In article <1990Nov19.184355.66@vax1.mankato.msus.edu> stx@vax1.mankato.msus.edu (Kevin Whyte) writes:
>
>I haven't heard much about the comp.sys.amiga split lately and was curious 
>what stage we are at.  I was monitoring news.groups but other than a question
>from someone about which groups are 'legal' and it's answer I have seen
>nothing. ( I have only been looking at it for about a week though)  Was there
>any reaction to the initial post of intention?  And I haven't seen any posts
>here for awhile.

Here's the story:

The official call for discussion (CFD) was posted on or about November
1.  I think it actually became readable November 3 or so.  The
discussion period is usually 21 days.  That means that the discussion
period will end about November 24.

To a very great extent, the discussion has been low-key.  The major
issues have been resolved in the first (draft) revisions of the
proposal.  The discussions so far have centered on the naming of the
proposed groups, not upon their contents or their right to exist.  I
think this is mainly because Kent wrote such a fleepingly long
proposal, nobody bothered to read the whole thing, thus nobody feels
justified in arguing about it.  That and the way everybody is
screaming pointlessly about the assorted unix groups and the
alt.sex.pictures group.  They're either distracted or tired.

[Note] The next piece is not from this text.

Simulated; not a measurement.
{"material": "One layer of H-MoTe₂ on one polar layer of CuInP₂S₆, in both of its polarities", "series": ["One layer of a semiconductor on one of CuInP₂S₆: the semiconductor, and with it the polar layer's strain changes", "One layer of H-MoTe₂ on one polar layer: the polar layer, and with it that layer's strain changes"], "method": "Plane-wave PAW DFT in VASP, with static nuclei and a dipole correction, for a free-standing stack. It's relaxed in r²SCAN+rVV10 at 600 eV and 6×6 k-points, and again in each of rev-vdW-DF2 and optB86b-vdW, on that method's own lattice. The cell has √3×√3 of the semiconductor, on its own lattice, over 1×1 of the polar layer, which is strained to fit it. Their lattices are 30° apart. HSE06-D3(BJ) gives single points on the r²SCAN+rVV10 structures, at 450 eV and 3×3 k-points. Levels are generalised Kohn–Sham ones, on the mesh and the lines of symmetry, or for HSE06 on its mesh and at the main method's edges and valleys. Spin–orbit coupling is left out unless it's named, and starts with spin were tried in r²SCAN+rVV10. Each layer's type of structure is assumed, and it may never have been made in that form. In each polarity, every registry in which the layers share a threefold axis was roughly relaxed in rev-vdW-DF2, with the semiconductor as it is and turned by 60°, and all methods take the lowest. No lower symmetry was tried. The FFT grids are set by hand, so that compared runs share them, and VASP warns wherever one is under its accurate size.", "definitions": "The binding energy is against the layers alone on the same lattice, per area of one interface, and a spacing is between the facing planes of atoms. The potential's step is the electrostatic potential in the vacuum above less that below, and so is positive where the dipole points up. An electron's vacuum level is that much higher below than above. The polarisation is the dipole per area, which is ε₀ times the step. The moved electrons are those that cross the middle of a gap as the layers are put together. A layer's edge is its highest filled or lowest empty state that lies mostly on its atoms, and is null if under 70% of that state does, if it may be a nearly free state, if the filled and empty bands cross, or if none was among the calculated bands.", "known_errors": ["These junctions weren't checked against measurements. The polar layer's strain moves its band edges, and a real junction would have a moiré in its place.", "These methods' gaps, HSE06's included, are usually under a free layer's quasiparticle gap, so they can close the gap, and move charge across it, where a real junction wouldn't."], "layers_from_the_bottom": [{"layer": "CuInP₂S₆", "structure": "of CuInP₂S₆'s type", "r²SCAN+rVV10": {"own_lattice_constant_A": 6.087, "strain_percent": 0.63, "size_of_its_own_step_V": 0.488}}, {"layer": "H-MoTe₂", "structure": "trigonal prismatic (H)", "r²SCAN+rVV10": {"own_lattice_constant_A": 3.536, "strain_percent": 0.0, "size_of_its_own_step_V": 0.0}}], "polarities": {"its dipole towards the semiconductor, which lies on its side with the Cu": {"rev-vdW-DF2's_rough_energy_in_each_registry_meV_per_A2": [0.0, 0.48, 1.25, 1.69, 7.04, 7.05], "binding_energy_meV_per_A2": {"r²SCAN+rVV10": 20.1, "rev-vdW-DF2": 21.36, "optB86b-vdW": 23.97}, "spacing_A": {"r²SCAN+rVV10": 3.37, "rev-vdW-DF2": 3.29, "optB86b-vdW": 3.29}, "potential's_step_V": {"r²SCAN+rVV10": 0.603, "rev-vdW-DF2": 0.565, "optB86b-vdW": 0.558, "HSE06-D3(BJ)": 0.615}, "electrons_moved_up_to_the_semiconductor_1e12_per_cm2": {"r²SCAN+rVV10": [-2.05]}, "gap_eV": {"r²SCAN+rVV10": 1.191, "rev-vdW-DF2": 0.953, "rev-vdW-DF2 with spin–orbit coupling": 0.829, "optB86b-vdW": 0.965, "HSE06": 1.538}, "valence_and_conduction_edges_against_the_vacuum_above_eV": {"r²SCAN+rVV10": [-5.079, -3.889], "rev-vdW-DF2": [-5.094, -4.141], "rev-vdW-DF2 with spin–orbit coupling": [-4.963, -4.134], "optB86b-vdW": [-5.044, -4.079], "HSE06": [-5.224, -3.686]}, "their_places_in_the_common_cell's_folded_zone": {"r²SCAN+rVV10": ["Γ, with 0% and 100% on the layers from the bottom", "Γ, with 0% and 100% on the layers from the bottom"], "rev-vdW-DF2 with spin–orbit coupling": ["Γ, with 0% and 100% on the layers from the bottom", "Γ, with 90% and 10% on the layers from the bottom"], "HSE06": ["Γ, with 0% and 100% on the layers from the bottom", "Γ, with 0% and 100% on the layers from the bottom"]}, "alignment": {"r²SCAN+rVV10": "straddling, with the valence edge on the semiconductor and the conduction edge on the semiconductor", "rev-vdW-DF2": "staggered, with the valence edge on the semiconductor and the conduction edge on the polar layer", "rev-vdW-DF2 with spin–orbit coupling": "staggered, with the valence edge on the semiconductor and the conduction edge on the polar layer", "optB86b-vdW": "staggered, with the valence edge on the semiconductor and the conduction edge on the polar layer", "HSE06": "straddling, with the valence edge on the semiconductor and the conduction edge on the semiconductor"}, "semiconductor's_valence_and_conduction_edges_over_the_polar_layer's_eV": {"r²SCAN+rVV10": [0.93, -0.06], "rev-vdW-DF2": [0.857, 0.197], "rev-vdW-DF2 with spin–orbit coupling": [0.95, 0.187], "optB86b-vdW": [0.864, 0.194], "HSE06": [1.279, -0.091]}, "semiconductor's_edges_against_the_vacuum_below_the_polar_layer_eV": {"r²SCAN+rVV10": [-5.682, -4.491], "rev-vdW-DF2": [-5.658, -4.509], "rev-vdW-DF2 with spin–orbit coupling": [-5.535, -4.519], "optB86b-vdW": [-5.602, -4.442], "HSE06": [-5.839, -4.3]}}, "its dipole away from the semiconductor, which lies on its side without the Cu": {"rev-vdW-DF2's_rough_energy_in_each_registry_meV_per_A2": [0.0, 0.37, 1.4, 1.58, 6.81, 6.84], "binding_energy_meV_per_A2": {"r²SCAN+rVV10": 18.08, "rev-vdW-DF2": 19.87, "optB86b-vdW": 22.52}, "spacing_A": {"r²SCAN+rVV10": 3.4, "rev-vdW-DF2": 3.29, "optB86b-vdW": 3.29}, "potential's_step_V": {"r²SCAN+rVV10": -0.468, "rev-vdW-DF2": -0.339, "optB86b-vdW": -0.343, "HSE06-D3(BJ)": -0.49}, "electrons_moved_up_to_the_semiconductor_1e12_per_cm2": {"r²SCAN+rVV10": [-0.82]}, "gap_eV": {"r²SCAN+rVV10": 0.613, "rev-vdW-DF2": 0.407, "rev-vdW-DF2 with spin–orbit coupling": 0.299, "optB86b-vdW": 0.426, "HSE06": 0.964}, "valence_and_conduction_edges_against_the_vacuum_above_eV": {"r²SCAN+rVV10": [-5.079, -4.466], "rev-vdW-DF2": [-5.097, -4.691], "rev-vdW-DF2 with spin–orbit coupling": [-4.973, -4.674], "optB86b-vdW": [-5.047, -4.622], "HSE06": [-5.223, -4.258]}, "their_places_in_the_common_cell's_folded_zone": {"r²SCAN+rVV10": ["Γ, with 0% and 100% on the layers from the bottom", "Γ, with 94% and 6% on the layers from the bottom"], "rev-vdW-DF2 with spin–orbit coupling": ["Γ, with 2% and 98% on the layers from the bottom", "Γ, with 88% and 12% on the layers from the bottom"], "HSE06": ["Γ, with 0% and 100% on the layers from the bottom", "Γ, with 96% and 4% on the layers from the bottom"]}, "alignment": {"r²SCAN+rVV10": "staggered, with the valence edge on the semiconductor and the conduction edge on the polar layer", "rev-vdW-DF2": "staggered, with the valence edge on the semiconductor and the conduction edge on the polar layer", "rev-vdW-DF2 with spin–orbit coupling": "staggered, with the valence edge on the semiconductor and the conduction edge on the polar layer", "optB86b-vdW": "staggered, with the valence edge on the semiconductor and the conduction edge on the polar layer", "HSE06": "staggered, with the valence edge on the semiconductor and the conduction edge on the polar layer"}, "semiconductor's_valence_and_conduction_edges_over_the_polar_layer's_eV": {"r²SCAN+rVV10": [null, 0.578], "rev-vdW-DF2": [1.25, 0.749], "rev-vdW-DF2 with spin–orbit coupling": [1.335, 0.729], "optB86b-vdW": [1.257, 0.739], "HSE06": [1.87, 0.575]}, "semiconductor's_edges_against_the_vacuum_below_the_polar_layer_eV": {"r²SCAN+rVV10": [-4.611, -3.419], "rev-vdW-DF2": [-4.758, -3.603], "rev-vdW-DF2 with spin–orbit coupling": [-4.65, -3.621], "optB86b-vdW": [-4.704, -3.539], "HSE06": [-4.733, -3.194]}}}, "changes_as_the_dipole_turns_towards_the_semiconductor": {"energy_meV_per_A2": {"r²SCAN+rVV10": -2.02, "rev-vdW-DF2": -1.49, "optB86b-vdW": -1.45}, "methods_agree_on_the_lower_polarity": "yes", "potential's_step_V": {"r²SCAN+rVV10": 1.071, "rev-vdW-DF2": 0.904, "optB86b-vdW": 0.901, "HSE06-D3(BJ)": 1.104}, "mean_electrostatic_potential_at_the_semiconductor's_atoms_over_the_polar_layer's_V": {"r²SCAN+rVV10": 0.589, "rev-vdW-DF2": 0.492, "rev-vdW-DF2 with spin–orbit coupling": 0.485, "optB86b-vdW": 0.489, "HSE06": 0.613}, "semiconductor's_valence_edge_over_the_polar_layer's_eV": {"rev-vdW-DF2": -0.394, "rev-vdW-DF2 with spin–orbit coupling": -0.385, "optB86b-vdW": -0.393, "HSE06": -0.592, "methods_agree_on_the_sign": "yes"}, "semiconductor's_conduction_edge_over_the_polar_layer's_eV": {"r²SCAN+rVV10": -0.639, "rev-vdW-DF2": -0.552, "rev-vdW-DF2 with spin–orbit coupling": -0.542, "optB86b-vdW": -0.545, "HSE06": -0.666, "methods_agree_on_the_sign": "yes"}}, "r²SCAN+rVV10_structure_with_the_dipole_towards_the_semiconductor": {"cell_A": [[5.3043, -3.0624, 0.0], [5.3043, 3.0624, 0.0], [0.0, 0.0, 25.0]], "fractional_positions": {"Cu": "0.0000 0.0000 0.4227", "In": "0.3333 0.3333 0.3496", "P": "0.6667 0.6667 0.4032; 0.6667 0.6667 0.3141", "S": "0.6373 0.0016 0.4273; 0.3410 0.9766 0.2932; 0.3612 0.6373 0.4273; 0.6824 0.3410 0.2932; 0.0016 0.3612 0.4273; 0.9766 0.6824 0.2932", "Te": "0.0000 0.0000 0.5621; 0.0000 0.0000 0.7061; 0.3333 0.3333 0.5622; 0.3333 0.3333 0.7062; 0.6667 0.6667 0.5626; 0.6667 0.6667 0.7060", "Mo": "0.6663 0.0008 0.6342; 0.0008 0.3329 0.6342; 0.3329 0.6663 0.6342"}}, "run_times": ["r²SCAN+rVV10 relaxation in VASP, 2 runs (3 atoms): 48 to 109 s each on 8 vCPUs (AMD EPYC, Intel Xeon).", "r²SCAN+rVV10 relaxation in VASP, 3 runs (10 atoms): 702 to 1,347 s each on 16 vCPUs (AMD EPYC).", "rev-vdW-DF2 relaxation in VASP, 3 runs (3 to 10 atoms): 74 to 814 s each on 8 vCPUs (AMD EPYC).", "rev-vdW-DF2 relaxation in VASP, 14 runs (19 atoms): 346 to 1,782 s each on 16 vCPUs (AMD EPYC, Intel Xeon).", "r²SCAN+rVV10 relaxation in VASP, 2 runs (19 atoms): 744 to 1,420 s each on 32 vCPUs (AMD EPYC, Intel Xeon).", "r²SCAN+rVV10 single point and bands in VASP, 2 runs (19 atoms): 1,410 to 1,412 s each on 32 vCPUs (AMD EPYC).", "r²SCAN+rVV10 single points in VASP (9 atoms): 722 s on 16 vCPUs (Intel Xeon).", "rev-vdW-DF2 single point and bands in VASP, 2 runs (19 atoms): 572 to 1,221 s each on 32 vCPUs (AMD EPYC, Intel Xeon).", "rev-vdW-DF2 single point and bands with spin–orbit coupling in VASP, 2 runs (19 atoms): 3,436 to 6,027 s each on 32 vCPUs (AMD EPYC).", "rev-vdW-DF2 single points in VASP (9 atoms): 302 s on 8 vCPUs (AMD EPYC).", "optB86b-vdW relaxation in VASP, 3 runs (3 to 10 atoms): 81 to 834 s each on 8 vCPUs (AMD EPYC).", "optB86b-vdW relaxation in VASP, 2 runs (19 atoms): 626 to 1,473 s each on 16 vCPUs (AMD EPYC, Intel Xeon).", "optB86b-vdW single point and bands in VASP, 2 runs (19 atoms): 556 to 566 s each on 32 vCPUs (AMD EPYC, Intel Xeon).", "optB86b-vdW single points in VASP (9 atoms): 332 s on 8 vCPUs (AMD EPYC).", "r²SCAN+rVV10 single points with spin in VASP, 2 runs (19 atoms): 1,224 to 2,216 s each on 32 vCPUs (AMD EPYC, Intel Xeon).", "r²SCAN+rVV10 single points of the layers, together and alone, in VASP, 2 runs (19 atoms): 558 to 975 s each on 32 vCPUs (AMD EPYC).", "HSE06-D3(BJ) single point in VASP, 2 runs (19 atoms): 762 to 1,718 s each on 32 vCPUs (AMD EPYC)."]}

The call for votes will appear at the time the discussion period ends.
The voting period WILL be EXACTLY 21 days.  At this time, you may mail
your votes in, separately approving or rejecting each individual
group.  Yes, really.  The dictator may dictate the names for these new
groups, or voters may get to choose names for the groups, if there are
some reasonable alternatives.  I can think of two groups that have
possible alternative names.  Personally, I don't really care what the
names are, just so long as we get the new groups.

The results of the voting will be presented at the end of the voting
period.  Assuming these groups pass (and they should), there will be a
five-day "cooling off" period.  During this time, you have the
opportunity to protest the vote results, or whatever's needed.  After
this time, it will be around December 19 or 20.  The new groups will
be created, the old groups will be removed or renamed, and the fun
begins.  On a personal note, I will be moderating .announce, assuming
it is successfully created.  However, I will be visiting my family
right then, so that group will be in full operation right around the
start of the new year.  I will however, get a charter up and write
directions on how to make an announcement.  These can be posted
by the backup moderator or posted in .introduction, or something
creative.  I will be certain that my absences won't screw up the group
too much.

In any case, once you count propogation delays, irresponsible
moderators, all the difficulties of vote counting, and so on, you can
expect the new groups (assuming they don't get treated like California
propositions) as your Christmas presents.

Followups redirected to news.groups.

           Dan Zerkle  zerkle@iris.eecs.ucdavis.edu  (916) 754-0240
           Amiga...  Because life is too short for boring computers.